Posa demands that the police give written prior approval for all ‘political’ meetings, obliging opposition and civil society organisations to submit to the questionable arbitration of the local police commander, or to defy the law. The legislation even makes it a crime for consumers to gather to protest high food prices. Worse is to come. If passed in its current form, the Non-Governmental Organisation Bill slated to be tabled in October will become a legislative weapon of mass destruction, laying waste to civil society activism in Zimbabwe.
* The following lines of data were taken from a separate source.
Relaxed structures: KNaTl2I4

A uniaxial stress strained KNaTl2I4 along [100]. Positive strain is tensile. Indices refer to the conventional cell of the ordered crystal (P2/m). On the hexagonal axes of the simpler crystal in which Na and K aren't told apart, [100] is of the type <10-10>. The atoms and the rest of the lattice relaxed, so that the only stress is the imposed one.

KNaTl2I4 (P2/m), relaxed in LDA (CP2K):
{"group": "P2/m", "cell": {"a": 8.196, "b": 4.719, "c": 8.257, "beta": 109.2}, "sites": [["I", "2m", 0.2644, 0, 0.7658], ["I", "2n", 0.2565, 0.5, 0.2404], ["K", "1a", 0, 0, 0], ["Na", "1e", 0.5, 0.5, 0], ["Tl", "1f", 0, 0.5, 0.5], ["Tl", "1g", 0.5, 0, 0.5]]}

KNaTl2I4 (P2/m), -3% uniaxial strain along [100], relaxed in r2SCAN (our DFT code):
{"group": "P2/m", "cell": {"a": 8.207, "b": 4.918, "c": 8.683, "beta": 109.35}, "sites": [["I", "2m", 0.2656, 0, 0.767], ["I", "2n", 0.2588, 0.5, 0.2393], ["K", "1a", 0, 0, 0], ["Na", "1e", 0.5, 0.5, 0], ["Tl", "1f", 0, 0.5, 0.5], ["Tl", "1g", 0.5, 0, 0.5]]}

KNaTl2I4 (P2/m), -3% uniaxial strain along [100], relaxed in PBEsol (our DFT code):
{"group": "P2/m", "cell": {"a": 8.079, "b": 4.844, "c": 8.523, "beta": 109.49}, "sites": [["I", "2m", 0.2645, 0, 0.7637], ["I", "2n", 0.2593, 0.5, 0.2427], ["K", "1a", 0, 0, 0], ["Na", "1e", 0.5, 0.5, 0], ["Tl", "1f", 0, 0.5, 0.5], ["Tl", "1g", 0.5, 0, 0.5]]}

KNaTl2I4 (P2/m), -3% uniaxial strain along [100], relaxed in LDA (CP2K):
{"group": "P2/m", "cell": {"a": 7.95, "b": 4.765, "c": 8.39, "beta": 109.55}, "sites": [["I", "2m", 0.2642, 0, 0.7656], ["I", "2n", 0.2571, 0.5, 0.2403], ["K", "1a", 0, 0, 0], ["Na", "1e", 0.5, 0.5, 0], ["Tl", "1f", 0, 0.5, 0.5], ["Tl", "1g", 0.5, 0, 0.5]]}

KNaTl2I4 (P2/m), -1.5% uniaxial strain along [100], relaxed in r2SCAN (our DFT code):
{"group": "P2/m", "cell": {"a": 8.334, "b": 4.894, "c": 8.623, "beta": 109.19}, "sites": [["I", "2m", 0.2658, 0, 0.7671], ["I", "2n", 0.2584, 0.5, 0.2394], ["K", "1a", 0, 0, 0], ["Na", "1e", 0.5, 0.5, 0], ["Tl", "1f", 0, 0.5, 0.5], ["Tl", "1g", 0.5, 0, 0.5]]}

KNaTl2I4 (P2/m), -1.5% uniaxial strain along [100], relaxed in PBEsol (our DFT code):
{"group": "P2/m", "cell": {"a": 8.204, "b": 4.821, "c": 8.459, "beta": 109.31}, "sites": [["I", "2m", 0.2646, 0, 0.7638], ["I", "2n", 0.2589, 0.5, 0.2427], ["K", "1a", 0, 0, 0], ["Na", "1e", 0.5, 0.5, 0], ["Tl", "1f", 0, 0.5, 0.5], ["Tl", "1g", 0.5, 0, 0.5]]}

KNaTl2I4 (P2/m), -1.5% uniaxial strain along [100], relaxed in LDA (CP2K):
{"group": "P2/m", "cell": {"a": 8.072, "b": 4.741, "c": 8.325, "beta": 109.35}, "sites": [["I", "2m", 0.2643, 0, 0.7658], ["I", "2n", 0.2569, 0.5, 0.2403], ["K", "1a", 0, 0, 0], ["Na", "1e", 0.5, 0.5, 0], ["Tl", "1f", 0, 0.5, 0.5], ["Tl", "1g", 0.5, 0, 0.5]]}

KNaTl2I4 (P2/m), +1.5% uniaxial strain along [100], relaxed in r2SCAN (our DFT code):
{"group": "P2/m", "cell": {"a": 8.503, "b": 4.855, "c": 8.588, "beta": 109.06}, "sites": [["I", "2m", 0.2328, 0, 0.7338], ["I", "2n", 0.2397, 0.5, 0.2574], ["K", "1a", 0, 0, 0], ["Na", "1f", 0, 0.5, 0.5], ["Tl", "1e", 0.5, 0.5, 0], ["Tl", "1g", 0.5, 0, 0.5]]}

KNaTl2I4 (P2/m), +1.5% uniaxial strain along [100], relaxed in PBEsol (our DFT code):
{"group": "P2/m", "cell": {"a": 8.332, "b": 4.781, "c": 8.453, "beta": 109.13}, "sites": [["I", "2m", 0.2362, 0, 0.7353], ["I", "2n", 0.2429, 0.5, 0.2582], ["K", "1a", 0, 0, 0], ["Na", "1f", 0, 0.5, 0.5], ["Tl", "1e", 0.5, 0.5, 0], ["Tl", "1g", 0.5, 0, 0.5]]}

KNaTl2I4 (P2/m), +1.5% uniaxial strain along [100], relaxed in LDA (CP2K):
{"group": "P2/m", "cell": {"a": 8.191, "b": 4.701, "c": 8.318, "beta": 109.12}, "sites": [["I", "2m", 0.2342, 0, 0.7355], ["I", "2n", 0.2405, 0.5, 0.2562], ["K", "1a", 0, 0, 0], ["Na", "1f", 0, 0.5, 0.5], ["Tl", "1e", 0.5, 0.5, 0], ["Tl", "1g", 0.5, 0, 0.5]]}

KNaTl2I4 (P2/m), +3% uniaxial strain along [100], relaxed in r2SCAN (our DFT code):
{"group": "P2/m", "cell": {"a": 8.445, "b": 4.839, "c": 8.715, "beta": 109.09}, "sites": [["I", "2m", 0.2328, 0, 0.7336], ["I", "2n", 0.2401, 0.5, 0.2568], ["K", "1a", 0, 0, 0], ["Na", "1f", 0, 0.5, 0.5], ["Tl", "1e", 0.5, 0.5, 0], ["Tl", "1g", 0.5, 0, 0.5]]}

KNaTl2I4 (P2/m), +3% uniaxial strain along [100], relaxed in PBEsol (our DFT code):
{"group": "P2/m", "cell": {"a": 8.268, "b": 4.765, "c": 8.579, "beta": 109.13}, "sites": [["I", "2m", 0.2362, 0, 0.7352], ["I", "2n", 0.2431, 0.5, 0.2577], ["K", "1a", 0, 0, 0], ["Na", "1f", 0, 0.5, 0.5], ["Tl", "1e", 0.5, 0.5, 0], ["Tl", "1g", 0.5, 0, 0.5]]}

KNaTl2I4 (P2/m), +3% uniaxial strain along [100], relaxed in LDA (CP2K):
{"group": "P2/m", "cell": {"a": 8.123, "b": 4.686, "c": 8.441, "beta": 109.09}, "sites": [["I", "2m", 0.2343, 0, 0.7354], ["I", "2n", 0.2407, 0.5, 0.2558], ["K", "1a", 0, 0, 0], ["Na", "1f", 0, 0.5, 0.5], ["Tl", "1e", 0.5, 0.5, 0], ["Tl", "1g", 0.5, 0, 0.5]]}

KNaTl2I4 (P2/m), +3% uniaxial strain along [100], other dimensions held, relaxed in r2SCAN (our DFT code):
{"group": "P2/m", "cell": {"a": 8.59, "b": 4.873, "c": 8.714, "beta": 109.62}, "sites": [["I", "2m", 0.2332, 0, 0.7335], ["I", "2n", 0.2411, 0.5, 0.2565], ["K", "1a", 0, 0, 0], ["Na", "1f", 0, 0.5, 0.5], ["Tl", "1e", 0.5, 0.5, 0], ["Tl", "1g", 0.5, 0, 0.5]]}

KNaTl2I4 (P2/m), +3% uniaxial strain along [100], other dimensions held, relaxed in PBEsol (our DFT code):
{"group": "P2/m", "cell": {"a": 8.424, "b": 4.8, "c": 8.578, "beta": 109.73}, "sites": [["I", "2m", 0.2368, 0, 0.7349], ["I", "2n", 0.2444, 0.5, 0.2571], ["K", "1a", 0, 0, 0], ["Na", "1f", 0, 0.5, 0.5], ["Tl", "1e", 0.5, 0.5, 0], ["Tl", "1g", 0.5, 0, 0.5]]}

KNaTl2I4 (P2/m), +3% uniaxial strain along [100], other dimensions held, relaxed in LDA (CP2K):
{"group": "P2/m", "cell": {"a": 8.284, "b": 4.719, "c": 8.441, "beta": 109.72}, "sites": [["I", "2m", 0.2349, 0, 0.7352], ["I", "2n", 0.242, 0.5, 0.2552], ["K", "1a", 0, 0, 0], ["Na", "1f", 0, 0.5, 0.5], ["Tl", "1e", 0.5, 0.5, 0], ["Tl", "1g", 0.5, 0, 0.5]]}

Relaxed structures: R3m InSe(0001) on P312 SrGeTeO6(11-20)

7 cells of InSe(0001) on 2 of SrGeTeO6(11-20), with [5-4-10] along [1-101]; the film is strained by +1.4% and −4.8% in the plane and +1.2% along its normal. The learned potential PET-MAD placed the film on the substrate, for up to three pairs of terminations. DFT then relaxed up to 6 Å on each side of the interface, with the rest of the substrate held and the rest of the film rigid, and the same atoms of each slab alone.

The interface (16 Ge, 42 In, 96 O, 42 Se, 16 Sr and 16 Te atoms), relaxed in r2SCAN+rVV10:
228
Lattice="5.3973 8.7767 0 -5.3973 8.7767 0 0 0 60.48" pbc="T T F"
O -1.61 6.067 7.878
O -1.61 14.844 7.878
O -1.61 2.664 7.965
O -1.61 11.441 7.965
O -1.023 8.753 8.718
O 4.374 8.753 8.718
Sr -0.092 4.234 8.941
Sr -0.092 13.01 8.941
Te -2.252 7.309 9.029
Te 3.145 7.309 9.029
O -3.471 8.824 9.018
O 1.926 8.824 9.018
Ge -2.21 10.238 8.981
Ge 3.187 10.238 8.981
O -3.671 6.219 9.854
O 1.727 6.219 9.854
O -3.716 11.321 9.864
O 1.681 11.321 9.864
O -1.48 7.04 10.739
O 3.917 7.04 10.739
O -1.515 10.435 10.682
O 3.883 10.435 10.682
O -1.681 4.399 10.854
O -1.681 13.176 10.854
Sr -5.164 8.781 11.199
Sr 0.233 8.781 11.199
Ge -2.736 5.836 11.513
Ge 2.661 5.836 11.513
Te -2.751 11.688 11.493
Te 2.647 11.688 11.493
O 1.507 4.414 11.989
O 1.507 13.191 11.989
O -3.778 7.112 12.423
O 1.619 7.112 12.423
O -3.804 10.414 12.487
O 1.593 10.414 12.487
O -1.712 2.79 13.122
O -1.702 5.949 13.098
O -1.712 11.567 13.122
O -1.702 14.726 13.098
O -1.624 8.79 13.434
O 3.773 8.79 13.434
Sr 0 4.388 14.039
Te -2.699 7.314 14.039
Te 2.699 7.314 14.039
Ge -2.699 10.239 14.039
Ge 2.699 10.239 14.039
Sr 0 13.165 14.039
O -3.774 8.79 14.644
O 1.624 8.79 14.644
O 1.624 2.711 14.993
O 1.624 6.052 15.015
O 1.624 11.488 14.993
O 1.624 14.829 15.015
O -1.624 7.1 15.62
O 3.773 7.1 15.62
O -1.624 10.441 15.597
O 3.773 10.441 15.597
O -1.624 4.401 15.968
O -1.624 13.178 15.968
Sr 0 0 16.573
Ge -2.699 5.851 16.573
Ge 2.699 5.851 16.573
Sr 0 8.777 16.573
Te -2.699 11.702 16.573
Te 2.699 11.702 16.573
O 1.624 4.401 17.178
O 1.624 13.178 17.178
O -3.774 7.1 17.526
O 1.624 7.1 17.526
O -3.774 10.441 17.549
O 1.624 10.441 17.549
O -1.624 6.052 18.131
O -1.624 14.829 18.131
O -1.624 2.712 18.153
O -1.624 11.488 18.153
O -1.624 8.79 18.502
O 3.773 8.79 18.502
Sr 0 4.388 19.107
Te -2.699 7.314 19.107
Te 2.699 7.314 19.107
Ge -2.699 10.239 19.107
Ge 2.699 10.239 19.107
Sr 0 13.165 19.107
O -3.774 8.79 19.711
O 1.624 8.79 19.711
O 1.624 2.711 20.06
O 1.624 6.052 20.082
O 1.624 11.488 20.06
O 1.624 14.829 20.082
O -1.624 7.1 20.687
O 3.773 7.1 20.687
O -1.624 10.441 20.665
O 3.773 10.441 20.665
O -1.624 4.401 21.035
O -1.624 13.178 21.035
Sr 0 0 21.64
Ge -2.699 5.851 21.64
Ge 2.699 5.851 21.64
Sr 0 8.777 21.64
Te -2.699 11.702 21.64
Te 2.699 11.702 21.64
O 1.624 4.401 22.245
O 1.624 13.178 22.245
O -3.685 7.185 22.55
O 1.696 7.164 22.571
O 1.703 10.342 22.575
O -3.707 10.366 22.594
O -1.613 2.712 23.237
O -1.596 6.045 23.203
O -1.618 11.494 23.249
O -1.606 14.803 23.199
O -1.522 8.81 23.691
O 3.874 8.783 23.683
Ge 2.74 10.212 24.148
Te -2.658 7.32 24.175
Te 2.737 7.292 24.186
Ge -2.668 10.236 24.175
Sr -0.184 4.381 24.401
Sr -0.202 13.158 24.427
O -3.735 8.795 24.811
O 1.683 8.778 24.829
O 1.506 11.413 24.928
O 1.525 2.684 24.973
O 1.516 6.044 25.017
O 1.522 14.824 24.951
O 3.716 6.935 25.795
O -1.724 6.977 25.823
O -1.704 10.592 25.843
O 3.71 10.625 25.784
O -1.899 4.464 26.612
Ge -3.204 5.853 26.65
Te 2.31 11.718 26.608
O -1.883 13.209 26.597
Ge 2.252 5.841 26.697
Te -3.094 11.692 26.679
Sr 0.018 17.426 26.736
Sr 0.099 8.634 26.773
O 1.044 13.119 26.874
O 1.092 4.351 27.027
O -3.901 6.997 27.673
O 1.656 7.046 27.725
O -3.812 10.405 27.73
O 1.705 10.48 27.777
Se -0.692 1.845 30.093
Se 0.049 5.611 30.104
Se 3.98 6.881 30.062
Se -2.196 11.924 30.105
Se 1.66 13.127 30.137
Se -2.945 8.154 30.168
Se 0.798 9.312 30.222
In -1.485 3.968 31.441
In 2.338 5.281 31.376
In 3.141 8.971 31.404
In -3.801 10.274 31.399
In 0.058 11.507 31.429
In 0.831 15.273 31.39
In -0.756 7.669 31.52
In -1.497 3.962 34.214
In 2.36 5.227 34.189
In 3.131 8.98 34.2
In -3.812 10.245 34.196
In 0.042 11.494 34.211
In 0.818 15.252 34.187
In -0.73 7.723 34.251
Se -0.68 1.847 35.509
Se 0.091 5.608 35.509
Se 3.946 6.862 35.509
Se -2.993 8.116 35.509
Se 0.862 9.37 35.509
Se -2.222 11.877 35.509
Se 1.633 13.131 35.509
Se 0.874 3.509 38.65
Se -2.21 6.017 38.65
Se 1.645 7.271 38.65
Se -1.439 9.778 38.65
Se 2.416 11.032 38.65
Se -0.668 13.54 38.65
Se 0.103 17.301 38.65
In -0.712 1.868 39.954
In 0.059 5.629 39.954
In 3.914 6.883 39.954
In -3.025 8.137 39.954
In 0.83 9.39 39.954
In -2.254 11.898 39.954
In 1.601 13.152 39.954
In -0.722 1.877 42.738
In 0.049 5.638 42.738
In 3.904 6.892 42.738
In -3.036 8.146 42.738
In 0.82 9.4 42.738
In -2.265 11.908 42.738
In 1.591 13.161 42.738
Se 0.862 3.519 44.043
Se -2.222 6.026 44.043
Se 1.633 7.28 44.043
Se -1.451 9.788 44.043
Se 2.404 11.042 44.043
Se -0.68 13.549 44.043
Se 0.091 17.311 44.043
Se -1.439 3.927 47.184
Se 2.416 5.181 47.184
Se -0.668 7.689 47.184
Se 3.187 8.942 47.184
Se -3.752 10.196 47.184
Se 0.103 11.45 47.184
Se 0.874 15.211 47.184
In 0.83 3.539 48.488
In -2.254 6.047 48.488
In 1.601 7.301 48.488
In -1.483 9.809 48.488
In 2.372 11.062 48.488
In -0.712 13.57 48.488
In 0.059 17.331 48.488
In 0.828 3.54 51.272
In -2.257 6.047 51.272
In 1.599 7.301 51.272
In -1.486 9.809 51.272
In 2.37 11.062 51.272
In -0.715 13.57 51.272
In 0.057 17.331 51.272
Se -1.442 3.926 52.579
Se 2.413 5.18 52.579
Se -0.671 7.687 52.579
Se 3.184 8.941 52.579
Se -3.755 10.195 52.579
Se 0.1 11.449 52.579
Se 0.871 15.21 52.579

The strained slab of R3m InSe(0001) alone (42 In and 42 Se atoms), relaxed in r2SCAN+rVV10:
84
Lattice="5.3973 8.7767 0 -5.3973 8.7767 0 0 0 35.84" pbc="T T F"
Se -0.679 1.84 6.688
Se 0.093 5.603 6.688
Se 3.949 6.855 6.688
Se -2.991 8.108 6.688
Se 0.865 9.362 6.687
Se -2.22 11.87 6.689
Se 1.635 13.123 6.688
In -1.494 3.961 7.995
In 2.362 5.214 7.995
In -0.723 7.722 7.995
In 3.132 8.975 7.995
In -3.808 10.228 7.994
In 0.048 11.482 7.994
In 0.819 15.243 7.994
In -1.502 3.96 10.782
In 2.353 5.214 10.782
In -0.731 7.721 10.782
In 3.124 8.976 10.782
In -3.816 10.229 10.782
In 0.04 11.483 10.781
In 0.811 15.244 10.781
Se -0.686 1.84 12.083
Se 0.085 5.601 12.083
Se 3.94 6.855 12.083
Se -2.999 8.109 12.083
Se 0.856 9.363 12.083
Se -2.228 11.87 12.083
Se 1.627 13.124 12.083
Se 0.868 3.502 15.223
Se -2.216 6.01 15.223
Se 1.639 7.264 15.223
Se -1.445 9.771 15.223
Se 2.41 11.025 15.223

The MDC has now tacitly acknowledged that it cannot win the 2005 Parliamentary elections under current conditions. Furthermore, the MDC is painfully aware that wherever it contests an election, or by-election, its members and supporters are treated de facto as enemies of the state and subjected to harassment, intimidation, torture and occasionally murder.
And despite its substantial numerical presence in the Zimbabwean parliament, the MDC has been unable to amend, still less block, the passage of draconian legislation.
All of these curtailments on democratic freedom lead to the existential question: is the MDC’s continued participation in parliament perversely legitimising statutory repression? The alternatives it faces are stark: withdraw from parliament, boycott the 2005 elections, adopt violent and non-violent struggle tactics and perhaps establish a ‘government in exile’.
Should the MDC withdraw from parliament and not contest the elections, it will highlight the illegitimacy of the elections and parliament.
Before making any final decision on withdrawing from parliament and elections, the MDC needs to demonstrate its own democratic credentials and take the debate to its members and seek a fresh mandate for action. After all, in 2000 and 2002 the MDC received a substantial mandate, at great personal cost to many of its millions of supporters, to oppose the ruling party and its president in the formal political arena.
The decision to participate or boycott will have crucial consequences for the struggle for democracy. The opposition would do well to consider not only what its rank-and-file would prefer, but also what its opponents would relish. Parliament still offers the opposition in Zimbabwe a rare, protected and relatively democratic site of struggle. It should be expanded, not abandoned.